And yet, as a former Angeleno, I found myself watching Ambulance the way I sometimes have been glued to a tiny TV screen. In the back of my head I was charting Danny and Will’s path. The robbery starts in Downtown Los Angeles. They take back alleys for a while before eventually getting on the 110 freeway, which takes them South. From there they land on the 105, which takes them West, toward LAX, before a conflict at the 105 and 405 interchange, heading East. At some point they drive along the near empty Los Angeles river so Bay can film a scene where Gyllenhaal hangs out of the ambulance and shoots at a low flying copter. I am assuming that from the 405 they get back on the 10, which takes them to Boyle Heights where the journey, for the most part ends. The out-of-towner FBI agent makes a crack about how he’s never been that far East; meanwhile, his LAPD counterpart wears a USC shirt the entire time because he’s From LA.
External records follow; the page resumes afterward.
Simulation summary

compound	symmetry	case	functional	remark	result	experiment
AlBN2	No. 115	-	PBE	doubtful	hole mass (harmonic mean over directions) 0.907 m_e	-
InBAs2	No. 160	-	PET-OMAD-S (machine-learned potential)	-	volume 20.3 Å³ per atom	-
Mo2AsB	P-6m2	-	PET-OMAD-S (machine-learned potential)	-	lowest optical phonon at the zone centre (negative if imaginary) 202.5 cm⁻¹	-
GaYScN3	No. 156	-	PBEsol	-	bulk modulus 195 GPa	-
hexagonal hafnium diboride	-	-	PBEsol	-	volume 9.7 Å³ per atom	volume 9.90 Å³/atom (diffraction)
AlScN2	No. 156	-	PBEsol	-	lattice constant a 3.328 Å; lattice constant c 5.101 Å; density 3.392 g/cm³; mean distance to the nearest neighbour 1.940 Å; shortest distance from Al to its first shell of neighbours 1.884 Å; longest distance from Al to its first shell of neighbours 1.978 Å	-
NbRuPtCu	P4mm	-	LDA	-	density of states within about 0.2 eV of the Fermi level 0.341 states/eV per atom; mean Fermi velocity 3.453 10⁵ m/s	-
InB3N4	No. 215	+1.5% biaxial strain in the (001) plane, other dimensions held	PBEsol	-	computed smallest direct gap 3.200 eV	-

First-principles data

According to DFT (r2SCAN), Cs$_4$RbAu$_2$H [C2/m] has a 1s orbital population per H atom (occupied states) of 1.6 and an occupied H 1s band center relative to the Fermi level of -2.84 eV.
At the DFT (r2SCAN) level, ZrNbW$_6$ [P4/mmm] shows a 4d orbital population per Zr atom (occupied states) of 3.3, an occupied Zr 4d band center relative to the Fermi level of -2.20 eV, a 4d orbital population per Nb atom (occupied states) of 4.3, an occupied Nb 4d band center relative to the Fermi level of -2.37 eV, a 5d orbital population per W atom (occupied states) of 4.9 and an occupied W 5d band center relative to the Fermi level of -2.34 eV.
First-principles data

With r²SCAN+rVV10, we obtain for skippenite (Bi2TeSe2) (space group R-3m) a volume of 30.9 Å³ per atom. Measurements on it find a volume of 29.43 Å³/atom (diffraction).
Calculations on thorium oxide telluride (space group P4/nmm, no. 129) with r²SCAN+rVV10 yield a volume of 21.7 Å³ per atom. When it is measured, the volume is 21.47 Å³/atom (diffraction).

Simulation summary

[DFT-PBE] LiSbSe₂ (P3m1): theoretical smallest direct gap = 0.565 eV
[PET-OMAD-S (machine-learned potential)] PbZnSTe (Pmmn) (remark: without LO-TO splitting): highest zone-center phonon frequency = 180 cm⁻¹
[DFT-PBE] Fe3Co (P4/mmm): formation energy = -0.05 eV per atom
[SevenNet-l3i5 (machine-learned potential)] RbLaSn₂O₆ (I-42m): lowest optical phonon at the zone centre (negative if imaginary) = -106.0 cm⁻¹
[HSEsol] Na₂F₃ (R-3c): theoretical band gap = 0.00 eV
[mBJ] Hf₂ZrGe₂O₁₀ (R3m): theoretical band gap = 3.33 eV
[DFT-PBE] Au₄InBi (P-6m2), at 8 GPa: volume = 19.8 Å³ per atom
[PET-OMat-S (machine-learned potential)] CdZnS₂ (P-6m2), starting from the Amm2 structure: volume = 22.7 Å³ per atom
[WC] In₂GaAl₂P₅ (Cm), biaxially strained by -2% in the (010) plane: theoretical smallest direct gap = 1.722 eV
[DFT (LDA)] ScAl₅N₆ (R3): lattice constant a = 5.503 Å, lattice constant c = 14.78 Å, density = 3.391 g/cm³, mean distance to the nearest neighbour = 1.894 Å, shortest distance from N to its first shell of neighbours = 1.857 Å, longest distance from N to its first shell of neighbours = 2.066 Å
[MACE-MPA-0 (machine-learned potential)] HfTiSi4 (F222), +2% uniaxial strain along [001], other dimensions held: energy relative to the unstrained cell = 6.389 meV/atom, uniaxial stress, positive in tension = 6.548 GPa
[DFT-PBE] Ta₂NbN₃ (P-6), biaxially strained by -1.5% in the (10-10) plane: theoretical band gap = 0.00 eV
[DFT-PBE] Sc₃AlO₆ (R3): theoretical band gap = 4.31 eV
[PET-MAD-S 1.6 (machine-learned potential)] alpha-Sn (Fd-3m), at 2 GPa: volume = 34.0 Å³ per atom [experiment: Sn (Fd-3m) at ambient pressure: volume 34.19 Å³/atom (diffraction)]
[DFT-PBE] TaNbP₂ (C2), biaxially strained by -1% in the (010) plane: longest distance from Nb to its first shell of neighbours = 2.533 Å, strain normal to the (010) plane = 0.943 %
[DFT-PBEsol] In₂Al₃P₂As₃ (R3m): theoretical smallest direct gap = 0.889 eV
[MACE-MPA-0 (machine-learned potential)] K₂FeCoSe₄ (C2) (remark: without LO-TO splitting): highest zone-center phonon frequency = 256 cm⁻¹
[DFT (r2SCAN)] SnSi₃O₈ (C2/m) (remark: doubtful: it includes the strain energy of another functional's geometry): formation energy = -2.58 eV per atom
[PBE0@PBE] hafnium zirconate (P2₁), biaxially strained by -1.2% in the (001) plane: theoretical smallest direct gap = 6.502 eV
[rev-vdW-DF2] tetragonal PbTiO3 (P4mm): volume = 12.8 Å³ per atom [experiment: volume 12.62 Å³/atom (298 K, diffraction)]
[DFT-PBEsol] Mg₃Hg₃Se₂Te₄ (P3m1), lattice parameters set to Cd₃Hg₃Se₂Te₄ values (remark: doubtful: the gap is so narrow that the bands may be crossed or inverted): theoretical smallest direct gap = 0.061 eV
[DFT-PBE] Hf₃TiO₈ (P-4m2), at 4 GPa: change in volume = -2.275 %
[HSE06@PBE] Mg₂GeSiN₄ (Pc): theoretical band gap = 4.78 eV
[DFT (r2SCAN)] YInAlN₃ (P3m1), lattice parameters set to ScInAlN₃ values: theoretical band gap = 1.85 eV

The shout outs to various freeways will feel secondhand to anyone who has ever spent an extended amount of time in the city, even if to others it might sound like something out of the SNL sketch “The Californians.” And it’s that symphony of random numbers that make Ambulance just like any other car chase. Part of the reason you’re drawn in is because you want to figure out where they are going and how they are going to get there. It’s like a puzzle constructed out of LA’s infrastructure.

But, of course, you can’t watch a car chase without feeling that insidious creep of voyeurism. The pit of your gut knows that human lives are at stake, and yet you watch anyway. Jake Gyllenhaal, who wants his performance to be as big as Bay’s booms here, has explored this in Nightcrawler, Dan Gilroy’s 2014 thriller about Los Angeles local news’ bloodlust. Ambulance is not Nightcrawler.

Bay, as is typical for the man behind the Transformers franchise, is not one for nuance. He’s not asking the viewers to morally question why they can’t look away; He’s just trying to entrance them. But in that way it’s almost more accurate to the car chase-watching experience. It’s unequivocally entertainment, but that queasy feeling is not just because Bay’s camera makes you feel like you’re on a roller coaster. Just like real life, Bay relishes in treating humans like toys for our enjoyment.